Saturday, 27 July 2013

King's Langley church, Hertfordshire

All Saints, Kings Langley.


I’d travelled quite a way, so was glad that someone was in the dreary looking bunker attached to the church who could let me in. Most of the building is dull late Perpendicular, squat west tower and aisled nave with low clerestory, nothing to write home about. There is a splendid Jacobean pulpit and tester, but It is only in the n.e. chapel that the main reason for visiting becomes obvious, as it’s here that the heraldically rich tomb of Edmund of Langley eventually came to rest. Originally in the priory church close to the royal palace that gave this prince his name, the long chest tomb was removed here after the Dissolution of the monasteries. Edmund was the fifth son of King Edward III, and was the first Duke of York, head of that branch of the family that reigned on and off during the Wars of the Roses. As well as his own arms, differenced by a unique label, the tomb bore the arms of England, France Ancient, Leon and Castille and the Empire, as well as the arms of his brothers.
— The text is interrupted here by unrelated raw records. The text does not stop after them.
Relaxed structures from a DFT study of interstitial H in amorphous In-Ga-Zn oxide (In:Ga:Zn = 1:1:2)

They can include metastable forms and reference structures, such as a clean host or a free molecule. Learned potentials proposed many of the starting structures, and made any amorphous part.

A periodic cell (Ga18HIn18O90Zn36, charge +1), relaxed in HSE06:
163
Lattice="12.7859 0 0 0 12.7859 0 0 0 12.7859" pbc="T T T"
Ga 12.651 8.439 0.096
In 4.85 10.207 0.24
Zn 11.084 11.366 0.272
O 12.699 10.256 0.409
O 2.966 5.576 0.471
In 11.292 1.957 0.618
O 4.856 12.263 0.587
Zn 7.248 7.641 0.717
O 6.856 9.654 0.686
O 9.633 10.174 0.719
In 10.529 5.593 0.811
O 6.588 2.595 0.987
Zn 8.314 3.524 0.988
O 7.923 12.57 1.006
In 1.05 5.67 1.187
O 1.531 12.628 1.279
O 11.149 0.103 1.48
Zn 6.288 0.651 1.54
O 10.201 3.488 1.531
O 0.748 7.698 1.499
O 3.031 10.27 1.488
Ga 1.264 10.831 1.476
Ga 8.102 10.834 1.479
In 4.512 6.412 1.649
O 8.94 6.958 1.594
Zn 10.035 8.553 1.653
O 0.197 2.502 1.837
O 11.9 5.64 2.344
Zn 4.01 11.92 2.44
O 6.264 7.297 2.513
O 4.724 4.65 2.694
In 1.418 1.111 2.941
Zn 6.198 3.45 2.901
O 7.97 4.299 2.929
O 1.587 4.698 2.993
Zn 12.456 3.873 3.099
Zn 7.918 6.22 3.103
O 3.191 7.278 3.146
Ga 10.964 0.315 3.248
O 3.182 2.174 3.178
Zn 12.371 7.305 3.152
O 0.931 10.267 3.195
O 5.505 0.199 3.256
O 11.087 8.699 3.262
O 8.034 10.268 3.25
Ga 3.241 3.948 3.439
In 2.998 9.292 3.395
O 4.98 10.133 3.374
Zn 9.653 3.461 3.479
O 9.565 1.43 3.66
O 2.784 12.521 3.925
In 6.414 8.717 3.989
Ga 12.082 10.05 3.965
O 10.783 11.434 4.046
O 12.454 0.982 4.147
Zn 2.064 6.193 4.286
Ga 4.283 1.165 4.472
O 5.626 2.593 4.573
O 11.168 3.924 4.561
Ga 9.067 10.844 4.624
Zn 5.949 11.524 4.619
O 8.044 7.335 4.74
O 0.31 6.677 4.923
O 3.083 4.711 5.188
Ga 8.914 1.194 5.33
O 2.92 9.674 5.435
O 8.28 12.303 5.529
Zn 11.572 5.465 5.563
O 6.785 9.982 5.63
O 5.1 7.481 5.747
O 12.516 9.629 5.701
Zn 2.941 11.602 5.669
O 4.812 12.502 5.807
Ga 12.211 1.226 5.938
O 8.175 2.765 5.902
O 3.344 1.798 6.013
Zn 9.338 8.103 6.034
Ga 6.364 3.143 6.125
Zn 4.495 5.638 6.136
Zn 6.979 6.603 6.182
O 9.673 10.017 6.168
O 10.417 1.449 6.502
O 6.295 4.912 6.551
O 10.913 7.115 6.586
In 0.32 7.912 6.617
Ga 3.796 8.555 6.563
O 12.704 12.515 6.834
O 0.556 2.308 6.902
In 2.54 3.442 6.895
Zn 9.615 3.424 6.945
O 2.334 7.557 7.124
In 11.623 10.825 7.083
Ga 6.568 9.33 7.326
Zn 8.522 11.397 7.31
O 11.07 4.513 7.36
O 7.715 7.851 7.516
In 4.352 0.709 7.583
O 2.627 11.946 7.61
O 5.781 2.392 7.736
O 1.113 4.732 7.799
O 3.819 4.957 7.905
O 4.835 9.252 7.921
Zn 1.329 0.702 7.951
O 10.246 11.638 8.372
In 12.504 3.441 8.507
In 10.89 6.249 8.515
O 0.264 9.97 8.491
O 7.352 10.47 8.523
O 7.987 0.348 8.572
In 10.029 0.906 8.562
O 2.857 1.986 8.586
In 2.225 6.179 8.674
O 12.773 7.201 8.675
O 9.153 2.838 8.825
Ga 1.719 11.046 8.98
In 7.134 2.144 9.246
Zn 5.247 4.797 9.151
O 5.19 12.442 9.189
O 11.779 1.659 9.338
Zn 7.752 7.314 9.376
Zn 4.559 10.511 9.397
Ga 6.965 11.914 9.669
O 9.38 6.267 9.829
Ga 12.514 8.725 9.752
O 1.083 12.582 9.787
O 6.181 6.284 9.91
O 10.743 9.018 10.038
O 2.808 10.08 10.033
O 11.477 4.514 10.114
Zn 10.077 10.837 10.188
Ga 3.168 2.517 10.283
O 3.173 6.682 10.391
Ga 12.38 0.431 10.596
O 7.3 3.726 10.622
O 4.589 3.675 10.737
In 9.493 3.743 10.715
O 1.869 3.78 10.664
H 11.913 4.892 10.923
O 8.367 11.527 10.91
O 5.71 10.769 11.024
O 6.669 1.059 11.073
Zn 2.614 8.496 11.149
Zn 5.073 7.195 11.205
Zn 9.817 7.755 11.229
O 0.692 8.331 11.241
O 11.162 12.069 11.236
O 7.906 8.077 11.276
Zn 4.981 12.782 11.426
O 3.405 1.17 11.482
Zn 3.197 5.033 11.49
Zn 7.241 5.537 11.501
Zn 7.471 9.906 11.553
O 9.74 1.964 11.887
Zn 6.008 2.837 11.924
Zn 0.534 3.407 11.916
Zn 8.443 0.458 12.037
O 0.164 1.532 11.989
O 4.154 8.441 12.312
O 8.929 4.912 12.373
Zn 1.938 0.682 12.476
O 12.431 4.926 12.534
O 5.961 6.278 12.774
O 11.003 7.597 12.765

A periodic cell (Ga18HIn18O90Zn36, charge +1), relaxed in r2SCAN:
163
Lattice="12.7859 0 0 0 12.7859 0 0 0 12.7859" pbc="T T T"
O 5.91 6.475 0.038
In 4.862 10.226 0.093
O 11.138 7.702 0.281
Ga 0.009 8.492 0.254
Zn 11.121 11.434 0.331
O 12.771 10.327 0.428
O 3.034 5.518 0.489
O 4.97 12.259 0.482
In 11.527 2.264 0.591
Zn 8.441 2.977 0.62
O 6.896 9.604 0.618
O 9.695 10.15 0.729
In 10.581 5.619 0.968
Zn 7.189 7.673 0.954
O 7.988 12.548 1.014
O 6.622 2.535 1.147
In 1.091 5.52 1.172
O 1.567 12.729 1.223
O 11.155 0.304 1.357
Ga 8.128 10.795 1.443
O 10.046 3.61 1.474
O 3.111 10.33 1.505
Ga 1.356 10.94 1.462
Zn 6.34 0.616 1.573
O 8.925 6.91 1.608
O 0.936 7.625 1.555
In 4.506 6.408 1.72
Zn 10.057 8.569 1.785
O 0.329 2.491 1.943
O 12.015 5.616 2.425
Zn 4.15 11.803 2.509
O 4.84 4.608 2.692
O 6.274 7.247 2.651
In 1.494 1.05 3.006
Zn 6.35 3.432 2.967
O 1.725 4.669 3.016
Ga 10.939 0.37 3.139
O 3.27 2.114 3.209
Zn 12.656 3.855 3.215
Zn 7.944 6.162 3.192
Zn 12.515 7.303 3.178
O 8.051 10.193 3.219
O 0.971 10.3 3.168
O 5.572 0.135 3.296
O 3.276 7.264 3.264
O 11.166 8.649 3.328
In 2.984 9.286 3.42
Zn 9.701 3.506 3.495
Ga 3.374 3.891 3.457
O 7.984 4.315 3.47
O 4.982 10.12 3.481
O 9.55 1.471 3.663
O 10.782 11.427 3.883
Ga 12.126 10.066 3.971
O 2.857 12.441 3.97
O 12.473 0.829 4.097
In 6.412 8.708 4.089
Zn 2.121 6.141 4.336
Ga 4.314 1.101 4.519
O 11.289 3.847 4.503
Ga 9.111 10.865 4.548
O 5.633 2.557 4.635
Zn 6.101 11.569 4.736
O 8.071 7.324 4.79
O 0.358 6.612 4.942
O 3.181 4.652 5.205
Ga 8.938 1.237 5.367
O 8.227 12.297 5.441
Zn 11.534 5.406 5.521
O 2.863 9.594 5.495
O 12.538 9.589 5.703
O 6.806 9.96 5.721
Zn 2.98 11.519 5.726
Ga 12.214 0.969 5.883
O 5.135 7.435 5.886
O 4.85 12.446 5.9
O 3.313 1.699 6.036
Zn 9.383 8.073 6.062
O 9.692 10.005 6.094
O 8.132 2.65 6.233
Ga 6.327 3.064 6.21
Zn 4.476 5.63 6.242
Zn 7.05 6.444 6.158
O 10.449 1.132 6.459
O 10.969 7.083 6.619
In 0.324 7.846 6.642
Ga 3.725 8.468 6.637
O 0.56 2.127 6.781
O 6.324 4.835 6.822
O 0.052 12.317 6.801
In 2.478 3.371 6.85
O 10.798 4.379 7.146
In 11.599 10.737 7.118
O 2.305 7.441 7.228
Zn 8.448 11.254 7.223
Ga 6.516 9.159 7.353
Zn 8.949 3.922 7.489
O 7.746 7.748 7.473
O 0.949 4.649 7.613
In 4.27 0.631 7.667
O 2.674 11.858 7.71
O 5.632 2.356 7.819
O 3.723 4.866 7.922
Zn 1.294 0.637 7.98
O 4.777 9.233 7.955
In 12.248 3.264 8.131
O 10.183 11.508 8.392
In 9.847 0.806 8.461
In 10.935 6.02 8.494
O 0.242 9.854 8.546
O 7.398 10.264 8.517
O 7.853 0.102 8.558
O 2.788 1.956 8.627
In 2.061 5.958 8.768
O 12.745 7.071 8.776
O 8.807 2.635 9.035
Zn 5.285 4.833 8.991
O 8.996 5.432 8.977
Ga 1.641 11.008 9.048
O 11.607 1.537 9.205
Zn 7.845 7.024 9.237
In 6.888 1.789 9.303
Zn 4.469 10.437 9.434
O 5.217 12.508 9.449
Ga 6.934 11.592 9.708
Ga 12.487 8.611 9.817
O 0.965 12.556 9.783
O 11.565 4.303 9.873
O 6.151 6.269 9.908
O 10.711 8.914 10.132
Ga 3.198 2.679 10.242
O 2.749 10.138 10.174
Zn 10.085 10.78 10.218
O 3.178 6.732 10.332
O 1.993 4.094 10.455
Ga 12.269 0.48 10.576
In 9.557 3.78 10.628
O 4.763 3.717 10.679
O 5.818 10.377 10.867
O 8.339 11.39 10.98
Zn 0.233 3.781 11.135
Zn 5.014 7.265 11.141
O 8.1 7.767 11.134
Zn 2.556 8.468 11.149
O 6.704 1.279 11.286
O 0.658 8.245 11.323
O 11.042 12.126 11.273
H 11.092 5.548 11.414
Zn 4.936 0.284 11.489
Zn 3.324 5.139 11.493
Zn 7.543 9.6 11.488
O 3.351 1.426 11.562
O 10.146 5.684 11.617
Zn 7.254 5.87 11.586
Zn 9.969 7.823 11.557
O 0.134 1.785 11.763
O 7.771 4.08 11.768
Zn 8.609 0.347 12.039
O 9.71 2.055 12.019
Zn 6.046 3.046 12.082
O 4.078 8.444 12.319
Zn 1.795 1.002 12.495
O 12.417 4.583 12.745

A periodic cell (Ga18HIn18O90Zn36, charge +1), relaxed in HSE06:
163
Lattice="12.7859 0 0 0 12.7859 0 0 0 12.7859" pbc="T T T"
O 5.902 6.486 0.048
In 4.871 10.23 0.092
Ga 0.008 8.494 0.241
O 11.14 7.707 0.271
Zn 11.135 11.417 0.33
O 0.002 10.321 0.448
O 3.045 5.549 0.5
O 4.964 12.248 0.469
In 11.492 2.204 0.599
Zn 8.44 3.003 0.622
O 6.896 9.608 0.619
O 9.694 10.15 0.736
In 10.611 5.622 0.955
Zn 7.192 7.674 0.958
O 7.971 12.539 1.012
O 6.623 2.53 1.141
In 1.109 5.561 1.18
O 1.572 12.715 1.242
O 11.141 0.275 1.382
O 10.074 3.61 1.447
Ga 8.134 10.794 1.442
O 0.927 7.639 1.549
O 3.122 10.323 1.523
Ga 1.366 10.926 1.488
Zn 6.329 0.612 1.572
O 8.938 6.905 1.596
In 4.519 6.391 1.741
Zn 10.071 8.564 1.781
O 0.294 2.464 1.932
O 12.013 5.631 2.425
Zn 4.136 11.809 2.513
O 4.824 4.599 2.707
O 6.276 7.254 2.655
In 1.484 1.049 3.005
Zn 6.343 3.43 2.968
O 1.719 4.667 3.001
Ga 10.953 0.36 3.163
O 3.244 2.116 3.223
Zn 12.64 3.861 3.177
Zn 7.962 6.169 3.188
O 3.266 7.263 3.247
Zn 12.514 7.312 3.177
O 8.07 10.203 3.221
O 0.984 10.285 3.188
O 5.555 0.138 3.294
O 11.177 8.664 3.327
O 7.991 4.314 3.412
In 3.013 9.277 3.425
Zn 9.7 3.493 3.474
Ga 3.356 3.888 3.464
O 4.998 10.114 3.48
O 9.566 1.461 3.675
O 10.8 11.425 3.911
Ga 12.139 10.064 3.988
O 2.848 12.453 3.974
O 12.483 0.835 4.111
In 6.454 8.732 4.06
Zn 2.116 6.134 4.329
Ga 4.303 1.104 4.522
O 11.282 3.854 4.482
O 5.632 2.546 4.635
Ga 9.123 10.867 4.558
Zn 6.072 11.562 4.734
O 8.069 7.332 4.784
O 0.359 6.614 4.944
O 3.155 4.642 5.209
Ga 8.95 1.233 5.373
O 8.251 12.296 5.449
Zn 11.53 5.396 5.513
O 2.889 9.594 5.486
O 12.532 9.578 5.723
O 6.802 9.956 5.708
Zn 2.976 11.52 5.726
Ga 12.221 0.98 5.895
O 5.108 7.416 5.891
O 4.84 12.457 5.9
O 3.316 1.713 6.047
Zn 7.01 6.479 6.149
Zn 9.376 8.07 6.072
O 9.7 10.001 6.098
O 8.14 2.648 6.224
Ga 6.337 3.059 6.201
Zn 4.482 5.596 6.234
O 10.457 1.142 6.467
O 10.96 7.062 6.617
In 0.303 7.83 6.637
Ga 3.722 8.462 6.636
O 0.558 2.133 6.803
O 6.319 4.831 6.765
O 0.048 12.321 6.797
In 2.481 3.37 6.869
In 11.611 10.744 7.122
O 10.824 4.364 7.157
O 2.282 7.463 7.235
Zn 8.468 11.254 7.226
Ga 6.512 9.171 7.342
Zn 8.974 3.904 7.489
O 7.729 7.755 7.474
In 4.275 0.641 7.659
O 0.965 4.635 7.654
O 2.672 11.872 7.709
O 5.656 2.344 7.811
O 3.719 4.869 7.926
O 4.779 9.232 7.944
Zn 1.309 0.642 7.975
In 12.26 3.264 8.158
O 10.199 11.518 8.383
In 9.862 0.809 8.458
In 10.943 6.004 8.487
O 7.388 10.279 8.499
O 7.882 0.105 8.569
O 2.811 1.958 8.631
O 0.229 9.878 8.564
In 2.071 5.975 8.751
O 12.725 7.081 8.764
O 8.812 2.632 9.042
Zn 5.24 4.831 9.041
O 9.013 5.436 8.971
Ga 1.636 11.023 9.044
O 11.605 1.54 9.214
Zn 7.835 7.007 9.231
In 6.902 1.774 9.284
Zn 4.477 10.444 9.423
O 5.231 12.511 9.422
Ga 6.943 11.595 9.7
Ga 12.476 8.618 9.81
O 0.968 12.572 9.777
O 11.554 4.293 9.884
O 6.146 6.26 9.919
O 10.708 8.914 10.135
O 2.752 10.147 10.144
Zn 10.098 10.789 10.211
Ga 3.189 2.662 10.258
O 3.16 6.718 10.334
O 1.982 4.058 10.482
Ga 12.275 0.481 10.575
In 9.552 3.775 10.631
O 4.744 3.706 10.697
O 5.823 10.405 10.863
O 8.345 11.39 10.97
O 8.093 7.769 11.134
Zn 2.552 8.483 11.121
Zn 0.22 3.784 11.168
Zn 5.003 7.259 11.151
O 6.693 1.279 11.259
O 0.654 8.269 11.311
O 11.079 12.107 11.273
H 11.09 5.532 11.412
Zn 4.927 0.272 11.471
Zn 3.277 5.127 11.507
Zn 9.966 7.807 11.546
Zn 7.536 9.606 11.486
O 3.335 1.402 11.564
O 10.149 5.67 11.62
Zn 7.245 5.874 11.595
O 0.111 1.779 11.785
O 7.773 4.083 11.762
Zn 8.56 0.351 12.036
O 9.697 2.048 12.018
Zn 6.053 3.037 12.076
O 4.08 8.485 12.278
Zn 1.781 1.001 12.516
O 12.456 4.684 12.734

A periodic cell (Ga18HIn18O90Zn36, charge -1), relaxed in r2SCAN:
163
Lattice="12.7859 0 0 0 12.7859 0 0 0 12.7859" pbc="T T T"
Zn 1.726 1.651 0.085
O 5.974 6.322 0.052
O 11.02 7.623 0.061
In 4.867 10.27 0.099
Ga 12.67 8.479 0.213
Zn 11.069 11.418 0.245
O 12.7 10.321 0.409
In 11.406 2.084 0.529
O 2.974 5.97 0.517
O 4.894 12.336 0.471
Zn 8.505 3.188 0.696
O 6.852 9.656 0.685
Zn 7.274 7.654 0.79
O 9.639 10.214 0.753
In 10.52 5.585 0.899
O 6.652 2.635 0.984
O 7.938 12.592 1.019
O 1.631 0.009 1.182
In 1.062 5.687 1.227
O 11.172 0.202 1.384
O 3.062 10.337 1.425
Ga 1.319 11.013 1.351
Zn 6.296 0.704 1.487
Ga 8.077 10.847 1.494
O 10.233 3.446 1.588
O 0.42 2.423 1.748
In 4.557 6.476 1.747
O 8.955 6.985 1.666
O 0.685 7.707 1.657
Zn 10.058 8.581 1.664
Zn 4.096 11.893 2.381
O 11.84 5.557 2.519
O 4.803 4.601 2.602
O 6.331 7.277 2.607
Zn 6.385 3.533 2.911
In 1.485 0.989 3.025
Zn 12.618 3.776 3.026
O 1.678 4.704 3.001
O 0.953 10.43 3.102
O 5.563 0.182 3.214
Ga 10.939 0.323 3.156
O 3.23 2.138 3.162
O 8.114 4.337 3.24
Zn 8.027 6.234 3.227
Zn 12.272 7.223 3.31
O 3.258 7.335 3.268
O 11.096 8.713 3.28
O 7.96 10.304 3.272
Ga 3.341 3.917 3.416
In 2.931 9.363 3.366
O 4.958 10.144 3.409
O 9.562 1.435 3.646
Zn 9.826 3.488 3.551
Ga 12.132 10.085 3.903
O 10.757 11.424 3.933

There are also some tiles from the priory, and the battered effigies  of Sir Ralph Verney and his wife, whose tomb was only erected in the friary in 1528, having to be moved soon after. Some rather jazzy tiles around the altar are probably by the C19th firm of Godwin of Lugwardine The church is great for those interested in heraldry, and the pulpit is a splendid example, but this is one that only experts should go out of their way to view.